Is MSU-N a university in the classical sense, seeking to broaden its students with a liberal arts education, or a vocational college aiming to train workers in fields as varied as education, nursing and automotive and diesel technology?
MSU-N instructors and a scant handful of students gathered Wednesday to discuss problems in higher education across the country and, some said, threats to Northern's future.
But much of the discussion centered on a debate of what type of institution Northern is, and the varying opinions of what it should be.
“I think that, perhaps, Northern is struggling with ... its identification,” Educational Opportunity Center site coordinator Mike Ley said. “I don't think this school is a university anymore. I think this is a place a lot of people come for skilled training to go out into the world and make money.”
True universities, he added, offer courses in philosophy and conduct scientific research.
“It appears as if ... we don't really have a true understanding of our identity,” education professor Darlene Sellers said.
Sellers and her husband, associate professor Curtis Smeby, orchestrated the forum, attended by about two dozen people.
She said faculty need to discuss the issues they see at Northern and in higher education across the state and country.
“We've been discussing different issues in higher education, and we thought it would be a good idea to bring those discussions to a broader audience,” she said.
Sellers cautioned that the views and opinions expressed during the lunch hour were not those of the school or the faculty union.
English professor John Snider railed against what he called a bloated administration - though one dean in attendance said the larger staff is needed for accreditation- and cried foul over the school's lack of liberal arts courses, such as philosophy.
Snider said that as long as most people view Northern as a vocational school, “We're not going to have a real university.”

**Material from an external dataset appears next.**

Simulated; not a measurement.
{"formula": "YRe4Si2", "space_group": "P4_2/mnm", "property": "electric field gradients and quadrupole couplings", "method": {"name": "r²SCAN", "program": "dft", "known_error": "In our tests on 74 crystals, 83 quadrupole couplings of various elements lay typically 10% from the measured ones, and within 25% four times in five, though small ones can be far off."}, "notes": ["The gradients are for atoms at rest. Vzz is the tensor's principal value of largest size. A coupling is the size of eQVzz/h, for the isotope's tabulated quadrupole moment Q (Stone, IAEA, INDC(NDS)-0833, 2021). The gradients are calculated with harder PAW data than usual, which can change the gradients at elements other than Re by about a tenth.", "Spin–orbit coupling is left out, which can move the gradients at and beside Re. In our tests it moved some heavy elements' by next to nothing, and Bi's in Bi₂Se₃ by over half."], "caution": "Some of these results are doubtful; see the notes after them.", "structure": {"cell": {"a": 7.362, "c": 4.122}, "sites": [["Y", "2a", 0, 0, 0], ["Re", "8i", 0.1576, 0.5938, 0], ["Si", "4f", 0.2908, 0.2908, 0]], "relaxed_in": "r²SCAN", "starting_structure": "a calculated one from the Materials Project"}, "values": {"sites": {"Y": {"Vzz_1e21_V_per_m2": 3.02, "asymmetry": 0.18}, "Re": {"Vzz_1e21_V_per_m2": 6.85, "asymmetry": 0.93, "Vzz_axis": "at right angles to c", "isotope": "187Re", "quadrupole_coupling_size_MHz": 321, "highest_NQR_line_MHz": 85.9}, "Si": {"Vzz_1e21_V_per_m2": 2.26, "asymmetry": 0.57}}}, "ground_state": {"method": "r²SCAN", "program": "dft", "energy_above_hull_meV_per_atom": 0, "magnetic_order": "none"}, "notes_on_the_results": {"notes": ["By Löwdin's projections, Re's d orbitals hold 6.06 electrons, and dxy + dx²−y² − (dxz + dyz)/2 − dz² is −0.13, with z along the axis of Vzz. These counts move charge from anions to cations, so they compare only between sites with like neighbours, and to about 0.03 electron. A positive imbalance makes Vzz more positive, but uneven p orbitals, which aren't counted, often outweigh it.", "At Y and Si, a coarser mesh of k-points may change the gradient by up to a quarter, or by 0.04 × 10²¹ V/m² where it is small.", "Where the asymmetry is near 1, Vzz's sign and axis say little.", "The remaining notes are on the crystal's structure and ground state.", "Learned potentials relaxed some other structures of this formula and put them higher, and DFT didn't calculate them, so one may still be lower."]}, "run_times": {"this_property": ["r²SCAN single point with electric field gradients (14 atoms, 792 k-points, 800 eV cutoff): 37 s on 16 vCPUs (AMD EPYC).", "r²SCAN single point with electric field gradients (14 atoms, 384 k-points, 800 eV cutoff): 48 s on 4 vCPUs (AMD EPYC).", "r²SCAN single point (14 atoms, 384 k-points): 26 s on 4 vCPUs (AMD EPYC).", "Together these used 15 vCPU-minutes."]}}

He said universities should not exist only to train the workforce, and that the industry and business community should not dictate schools' courses and programs.
“I'm an optimist,” he added. “We can do better. We must do better.”
Other instructors said they feel uneasy with a shift in higher education - one where faculty have less control over curriculum than administration.
Others disputed the idea that there are problems at Northern.
Associated business professor Lanny Wilke asked whether taxpayers would support higher education for its own good. He said job training “speaks louder.”
“Anyone who has a job, I want them to know the dickens about what they're doing,” Wilke said.
Technical sciences instructor Terry Munson asked why a university had to follow the model of Plato's Academy, as Snider suggested. To him, a university is a university, regardless of the whether the courses teach students how to rebuild a transmission or to understand the lessons of Socrates.
Technical sciences instructor Byron Ophus said he gets several calls each day from businesspeople curious to know why college graduates don't have the basic writing and arithmetic skills to do their jobs.
Tim Hodges, who does not teach at the university but is involved with its radio station, said that problem falls on public education's shoulders.
Smeby detailed what he considered to be threats to higher education on a national level: federal cuts to financial aid coupled with tuition increases, the “Academic Bill of Rights” - which seeks to change faculty hiring practices in order to eliminate a perceived liberal bias among professors - and efforts to limit dialogue and discourse at educational institutions.
Will Rawn, interim dean of the college of education, arts & sciences and nursing, said that, at many American universities, schools of business and economics have garnered more power, while social sciences and the arts have become weaker.
“It has to do with the public's thinking ... about what it wants out of higher education,” he said.
After the discussion, Smeby said he was “very pleasantly surprised” with the talk.
Sellers said the instructors are trying to hold similar forums the first Wednesday of each month. The topic for April will be women's issues, and May's topic will be diversity of the students, faculty and course offerings, she said.